2. A safety valve as in claim 1, and wherein the sealed volume receiving the control fluid is bounded at the interface between the slide and the valve body by an upper seal (21) in a groove above the control-fluid inlet and resting against an upper slide segment having a specific diameter, and by a lower seal (22) in a groove below and near the lower end of the return spring (10) and resting against a lower slide segment having a diameter larger than that of the said upper segment.

3. A safety valve as in claim 2, and wherein said spring (10) in the annular housing around the slide (9) extends from an upper rest (19) solidly joined to the slide to a lower bushing (20) sliding around said slide, a lower stop (9c) limiting its downward course relative to said slide, said bushing resting at its low part against a shoulder (7a) inside the valve body.

4. A safety valve as in claim 3 and wherein said lower seal (22) is located below and near the lower bushing (20).

5. A safety valve as in claim 3 and wherein said lower stop limiting the course of the bushing (20) relative to the slide (9) comprises a shoulder (9c) on the outer surface of said slide and between two segments with different diameters of said slide, said shoulder (9c) defining a difference in cross-section acted on by the control fluid, the bushing (20) having a bore with two cross-sections comprising a stop surface (20a) resting against said shoulder.

6. A safety valve as in claims 3 and wherein said upper rest solidly joined to the slide (9) includes a ring nut (19) screwed around said slide having a thread on an area of its outer surface.

7. A safety valve as in claim 6 and wherein said ring nut (19) at the end of its screwing procedure rests against a shoulder (9b) on the outer surface of the slide between two segments of said slide which have different diameters that define a difference in cross-sections acted on by the control fluid.

8. A safety valve as in claim 6 and including an auxiliary assembly ring (18) inserted around the slide (9) between the ring nut (19) and the corresponding end of the spring (10), said auxiliary ring being slidable along the slide and being provided on its periphery with a cavity (18a) permitting its fixation by an installing tool; the lower bushing (20) being provided on its periphery with a cavity (20b) permitting its fixation by the installing tool.

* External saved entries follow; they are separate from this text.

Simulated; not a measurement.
{"formula": "SnGeSi2", "space_group": "I-42d", "property": "Raman spectrum", "method": {"name": "harmonic modes at Γ, from force constants, Born charges and Raman tensors by perturbation theory in r²SCAN, with Placzek's formula for a powder's areas at 532 nm and 300 K, off resonance", "program": "The DFT code, with our own scripts for the modes, their symmetries and their areas", "known_error": "In our tests on 40 insulators, half of 110 measured Raman lines were met within 1.4%, and nine in ten within 7%; the line of largest area was the one that is measured strongest in 8 of 10 crystals (whose spectra we took from memory), and no efficiency was set against a measured one."}, "notes": ["Strongest means of largest area. Widths aren't calculated, and a narrow line may stand taller.", "Only a few kinds of bond are examined in naming a mode's motion, so it may also stretch others.", "Polar modes are given at their transverse frequencies, with only the Raman area that is scattered within about 15 cm⁻¹ of those. Their longitudinal and oblique waves scatter at other frequencies, and are left out of the lines, the total and the shares.", "Stability away from Γ wasn't calculated.", "The values leave out spin–orbit coupling."], "caution": "Some of these results are doubtful; see the notes after them.", "structure": {"cell": {"a": 5.788, "c": 11.509}, "sites": [["Sn", "4a", 0, 0, 0], ["Ge", "4b", 0, 0, 0.5], ["Si", "8d", 0.2765, 0.25, 0.125]], "relaxed_in": "r²SCAN", "starting_structure": "a calculated one from the Alexandria database"}, "values": {"lines_allowed_by_symmetry": 13, "strongest_line_cm-1": 386, "strongest_line_percent_of_area": 45, "strongest_line_efficiency_1e-9_per_cm_per_sr": 9900, "total_efficiency_1e-9_per_cm_per_sr": 22000, "lines": [{"frequency_cm-1": 85, "symmetry": "E", "area_percent_of_strongest": "<1", "kinetic_energy_and_motion": "Sn 67%, Si 17%, Ge 16%"}, {"frequency_cm-1": 111, "symmetry": "B1", "area_percent_of_strongest": 3, "kinetic_energy_and_motion": "Sn 70%, Ge 19%"}, {"frequency_cm-1": 115, "symmetry": "B2", "area_percent_of_strongest": 2, "kinetic_energy_and_motion": "Ge 47%, Sn 39%"}, {"frequency_cm-1": 130, "symmetry": "E", "area_percent_of_strongest": 6, "kinetic_energy_and_motion": "Ge 54%, Sn 26%, Si 20%"}, {"frequency_cm-1": 183, "symmetry": "E", "area_percent_of_strongest": "<1", "kinetic_energy_and_motion": "Ge 62%, Sn 35%"}, {"frequency_cm-1": 216, "symmetry": "B1", "area_percent_of_strongest": "<1", "kinetic_energy_and_motion": "Ge 72%, Sn 25%"}, {"frequency_cm-1": 324, "symmetry": "A1", "area_percent_of_strongest": 20, "kinetic_energy_and_motion": "Si 100%"}, {"frequency_cm-1": 335, "symmetry": "E", "area_percent_of_strongest": 10, "kinetic_energy_and_motion": "Si 84%, Sn 15%"}, {"frequency_cm-1": 358, "symmetry": "B2", "area_percent_of_strongest": 40, "kinetic_energy_and_motion": "Si 87%"}, {"frequency_cm-1": 360, "symmetry": "E", "area_percent_of_strongest": 13, "kinetic_energy_and_motion": "Si 80%, Ge 16%; stretches Ge–Si"}, {"frequency_cm-1": 374, "symmetry": "B1", "area_percent_of_strongest": "<1", "kinetic_energy_and_motion": "Si 86%; stretches Ge–Si"}, {"frequency_cm-1": 386, "symmetry": "E", "area_percent_of_strongest": 100, "kinetic_energy_and_motion": "Si 74%, Ge 22%; stretches Ge–Si"}, {"frequency_cm-1": 394, "symmetry": "B2", "area_percent_of_strongest": 28, "kinetic_energy_and_motion": "Si 76%, Ge 24%; stretches Ge–Si"}], "optical_modes_by_where_symmetry_allows_them": {"Raman": "A1 + 3B1", "Raman and infrared": "3B2 + 6E", "neither Raman nor infrared": "2A2"}, "mean_electronic_permittivity": 14.19}, "ground_state": {"method": "r²SCAN", "program": "dft", "energy_above_hull_meV_per_atom": 99, "magnetic_order": "none"}, "notes_on_the_results": {"notes": ["With a least direct gap of only 0.90 eV in r²SCAN, the Raman strengths are rough, and in our test a gap of 1.2 eV gave ZnO the wrong strongest line. They grow fast as a gap narrows, so any error in the gap shows in them, and a laser of 2.33 eV that is near the real gap, or above it, gives other strengths, by resonance.", "The remaining notes are on the crystal's structure and ground state.", "At its size, the gap in r²SCAN is typically 20 to 40% too narrow, by our tests, and can be under half the real one."]}, "run_times": {"this_property": ["r²SCAN DFPT Γ-point phonons, permittivity and Born charges with their ground state (8 atoms, 147 k-points, 10×10×10 k-mesh for the density and further k-points of its own for the field's response): 1.7 min on 16 vCPUs (AMD EPYC).", "r²SCAN DFPT Raman tensors and χ⁽²⁾ with their ground state (8 atoms, 4×4×4 k-mesh, 10×10×10 k-mesh for the density and further k-points of its own for the field's response): 4.5 min on 16 vCPUs (AMD EPYC).", "Together these used 1.7 vCPU-hours."]}}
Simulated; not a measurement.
{"formula": "SiOF2", "space_group": "P2_1", "property": "relaxed structure and formation energy", "method": {"name": "r²SCAN+rVV10", "program": "dft", "known_error": "On crystals of molecules or chains in our tests, it missed measured formation enthalpies by 0.07 eV per atom and volumes by 3% on average; but in 131 F-rich crystals, r²SCAN+rVV10, mostly without a U, made every volume smaller than the measured one, by 6% on average. Its competing phases and elements may have used any of our builds. Put on one zero, their energies agreed within 0.13 meV per atom in nine of ten, but about one magnetic run in fifty ended in another state."}, "notes": ["The hull is built from a list of measured and predicted phases of these elements, in the same method. Most of those were relaxed by a learned potential and then loosely by DFT, which in a few left the potential's cell as it was.", "A label such as Si1 counts that element's sites, in the structure's order.", "The formation energy is relative to diamond Si, O₂ molecules and F₂ molecules.", "The gap of a halide in r²SCAN+rVV10 is typically 25 to 35% too narrow, by our tests."], "structure": {"cell": {"a": 4.903, "b": 8.21, "c": 5.259, "beta": 90.58}, "sites": [["Si", "2a", 0.0199, 0, 0.3174], ["Si", "2a", 0.3159, 0.7466, -0.0069], ["O", "2a", 0.1479, 0.8335, 0.2146], ["O", "2a", 0.1728, 0.5828, 0.8951], ["F", "2a", 0.1541, 0.4654, 0.4404], ["F", "2a", 0.2551, 0.1208, 0.3946], ["F", "2a", 0.3916, 0.2054, 0.9015], ["F", "2a", 0.3491, 0.8681, 0.7645]], "relaxed_in": "r²SCAN+rVV10", "before_relaxation": {"source": "a calculated one from the Open Quantum Materials Database", "space_group": "P2_1", "cell": {"a": 4.599, "b": 7.75, "c": 5.133, "beta": 92.99}, "sites": [["Si", "2a", 0.0188, 0, 0.3264], ["Si", "2a", 0.3403, 0.7388, 0.018], ["O", "2a", 0.1873, 0.8254, 0.2599], ["O", "2a", 0.1931, 0.5611, 0.9176], ["F", "2a", 0.1774, 0.4772, 0.4328], ["F", "2a", 0.2559, 0.1437, 0.3951], ["F", "2a", 0.3315, 0.202, 0.8917], ["F", "2a", 0.3358, 0.8713, 0.7825]]}}, "values": {"formation_energy_eV_per_atom": -3.272, "energy_above_hull_meV_per_atom": 20, "cohesive_energy_eV_per_atom": 5.63, "band_gap_eV": 7.51, "gap_is_direct": false, "least_direct_gap_eV": 7.62, "density_g_per_cm3": 2.58, "volume_Å3_per_atom": 13.23, "magnetic_order": "none", "dimensions_of_bonding": 1, "is_polar": true, "nearest_neighbours_Å": {"Si–F": 1.57, "Si–O": 1.6}, "neighbours": {"Si1 and Si2": "2 F at 1.57 Å and 2 O at 1.60 to 1.61 Å [SiF₂O₂ tetrahedron]", "O1 and O2": "2 Si at 1.60 to 1.61 Å (146° apart)", "F1, F2, F3 and F4": "1 Si at 1.57 Å"}, "shortest_distances_of_other_pairs_Å": {"Si–Si": 3.07}, "lowest_mixture_of_other_formulas": [{"formula": "SiF4", "space_group": "I-43m", "share_of_atoms": 0.625, "formation_energy_eV_per_atom": -3.401, "structure_is_from": "the Materials Project"}, {"formula": "SiO2", "space_group": "P3_221", "share_of_atoms": 0.375, "formation_energy_eV_per_atom": -3.055, "structure_is_from": "the Materials Project"}], "energy_above_that_mixture_meV_per_atom": -1}, "notes_on_the_results": {"notes": ["DFT reaches this structure both by itself and after a learned potential has taken the relaxation's first steps. No distortion of lower symmetry was looked for, except any that an order of spins or orbitals brings, so the crystal may be unstable against one.", "Through its 2 O and 2 F, each Si shares corners with 2 Si (Si–O–Si 146°).", "The strongest bonds, judged by their lengths, form chains, and the shortest contact between those is F–F at 2.77 Å.", "The crystal lies 20 meV per atom above another structure of this formula, one from our own calculations in space group P2_12_12_1. That structure has a formation energy of −3.292 eV per atom and 12.6 Å³ per atom, and is listed with 16 atoms in its primitive cell. On its own mesh of k-points, that structure's gap is 7.3 eV in r²SCAN+rVV10.", "No moments survive from a start with parallel spins.", "The band gap is indirect, from a point near k = (0.5, 0.33, 0) to Γ. The least direct gap lies at Γ. Here k is in the reciprocal axes of the conventional cell."]}, "run_times": {"relaxation_and_ground_state": ["The learned potential PET-MAD, first guess at the structure, which DFT may not use (16 atoms): 16 s on 4 vCPUs (AMD EPYC).", "r²SCAN+rVV10 single point, 2 runs (16 atoms, spin-polarised): 21 s (36 k-points) and 24 s (60 k-points) on 4 vCPUs (Intel Xeon).", "r²SCAN+rVV10 relaxation, 4 runs (16 atoms): from 8 s (36 k-points, 7 steps) to 13 s (180 k-points, 2 steps) on 16 vCPUs, summing to 40 s.", "r²SCAN+rVV10 single point with band energies (16 atoms, 48 k-points, bands at 109 k-points): 11 s on 16 vCPUs (AMD EPYC).", "r²SCAN+rVV10 single point with band energies (16 atoms, 48 k-points, bands at 20 k-points): 22 s on 4 vCPUs (Intel Xeon).", "Together these used 19 vCPU-minutes."]}}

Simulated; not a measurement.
{"formula": "CuGaAlO4", "space_group": "P4_122", "property": "orbital make-up of the electronic states", "method": {"name": "r²SCAN+U (U = 3 eV on Cu), with Löwdin's projections of the states", "program": "our DFT code", "known_error": "In our tests on eleven compounds of Cr to Ni, VASP's U, which acts on other orbitals than our DFT code's, gave the d states 1 to 9 points more of the valence edge, in one made the lowest empty state another band's, and moved the d states' centre up by up to 0.4 eV and the anion's p down by up to 0.6 in the five where those were compared, while another choice of orbitals often changes a share by 10 to 60% of itself."}, "notes": ["Our DFT code projects the states on free atoms' orbitals, made orthogonal by Löwdin's method, and our own script averages over energy, so counts and shares are approximate.", "A shell's centre is the mean energy of the middle 80% of its filled states, over all its element's atoms, and its marks are the means around their 10% and 90% points. Its count includes its share of the bonds, so a formally empty shell has one too.", "What a shell has below the lowest energy that is counted, as in the 2s bands of N, O and F, is left out, so its count can be short.", "Energies are from the valence-band top, and states are counted down to −12 eV, or −17 for Ga 4s. A shell may have gaps between its marks, so its centre is a mean and needn't be a level. Weight in a distant band can pull a mark far out, and the centre too.", "The U lowers the filled states of the shell that it acts on and raises the empty ones, so these figures depend on its size.", "The shares of the highest filled and the lowest empty state are means over any states that are degenerate with them. Those within 0.3 eV can differ, since a flatter band nearby can outweigh that state.", "The rest of the states lies in shells that aren't named, such as most elements' outer s, or in no orbital, as between the atoms. Most metals' empty p shells aren't projected on, so their neighbours' counts and shares take in part of that weight.", "The remaining notes are on the crystal's structure and ground state.", "In our tests on ten oxides and oxychlorides of divalent Cu, the gap in r²SCAN with a U missed measured ones by 0.4 eV on average, and was from 1.0 too narrow to 0.4 too wide.", "r²SCAN+U can choose the wrong magnetic order, or give one to a crystal that really has none."], "caution": "The crystal's structure or ground state is in some doubt; see the notes after the results.", "values": {"filled_shells": {"Cu 3d": {"electrons_per_atom": 9.2, "centre_eV": -3.38, "lower_mark_eV": -5.7, "upper_mark_eV": -1.1}, "Ga 4s": {"electrons_per_atom": 0.5, "centre_eV": -6.59, "lower_mark_eV": -7.8, "upper_mark_eV": -3.9}, "Ga 4p": {"electrons_per_atom": 0.8, "centre_eV": -4.49, "lower_mark_eV": -6.5, "upper_mark_eV": -2.2}, "Al 3p": {"electrons_per_atom": 0.6, "centre_eV": -4.66, "lower_mark_eV": -6.6, "upper_mark_eV": -2.4}, "O 2p": {"electrons_per_atom": 5.1, "centre_eV": -3.44, "lower_mark_eV": -6.3, "upper_mark_eV": -1.0}}, "shares_within_0.3_eV_of_the_valence_band_top_percent": {"O 2p": 57, "Cu 3d": 39, "Ga 4p": 1, "the rest": 3}, "shares_within_0.3_eV_of_the_conduction_band_bottom_percent": {"Cu 3d": 67, "O 2p": 26, "Ga 4p": 1, "Ga 4s": 1, "the rest": 4}, "shares_of_the_highest_filled_state_percent": {"O 2p": 61, "Cu 3d": 36, "Ga 4p": 1, "the rest": 3}, "shares_of_the_lowest_empty_state_percent": {"Cu 3d": 68, "O 2p": 24, "Ga 4p": 1, "Ga 4s": 1, "Al 3p": 1, "the rest": 5}}, "structure": {"cell": {"a": 5.688, "c": 8.438}, "sites": [["Cu", "4a", 0, 0.2431, 0], ["Ga", "4c", 0.2558, 0.2558, 0.375], ["Al", "4b", 0.5, 0.2457, 0], ["O", "8d", 0.0216, 0.2655, 0.7361], ["O", "8d", 0.2648, 0.4826, 0.9849]], "relaxed_in": "r²SCAN+U (U = 3 eV on Cu)", "starting_structure": "a calculated one from the Open Quantum Materials Database"}, "ground_state": {"method": "r²SCAN+U", "program": "our DFT code", "energy_above_hull_meV_per_atom": 10, "magnetic_order": "antiferromagnetic"}, "notes_on_the_results": {"notes": ["The remaining notes are on the crystal's structure and ground state.", "The electrons with a U may settle in several states, and this is the lowest that a search found in this cell."]}, "run_times": {"this_property": ["Our DFT code, r²SCAN+U single point with density of states (56 atoms, 3×3×3 k-mesh, 7×7×7 k-mesh for the density of states, spin-polarised): 5.2 min on 16 vCPUs (AMD EPYC)."]}}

9. A safety valve as in claim 1 and including an auxiliary assembly ring (18) inserted around the slide (9) between the ring nut (19) and the corresponding end of the spring (10), said auxiliary ring being slidable along the slide and being provided on its periphery with a cavity (18a) permitting its fixation by an installing tool; the lower bushing (20) being provided on its periphery with a cavity (20b) permitting its fixation by the installing tool.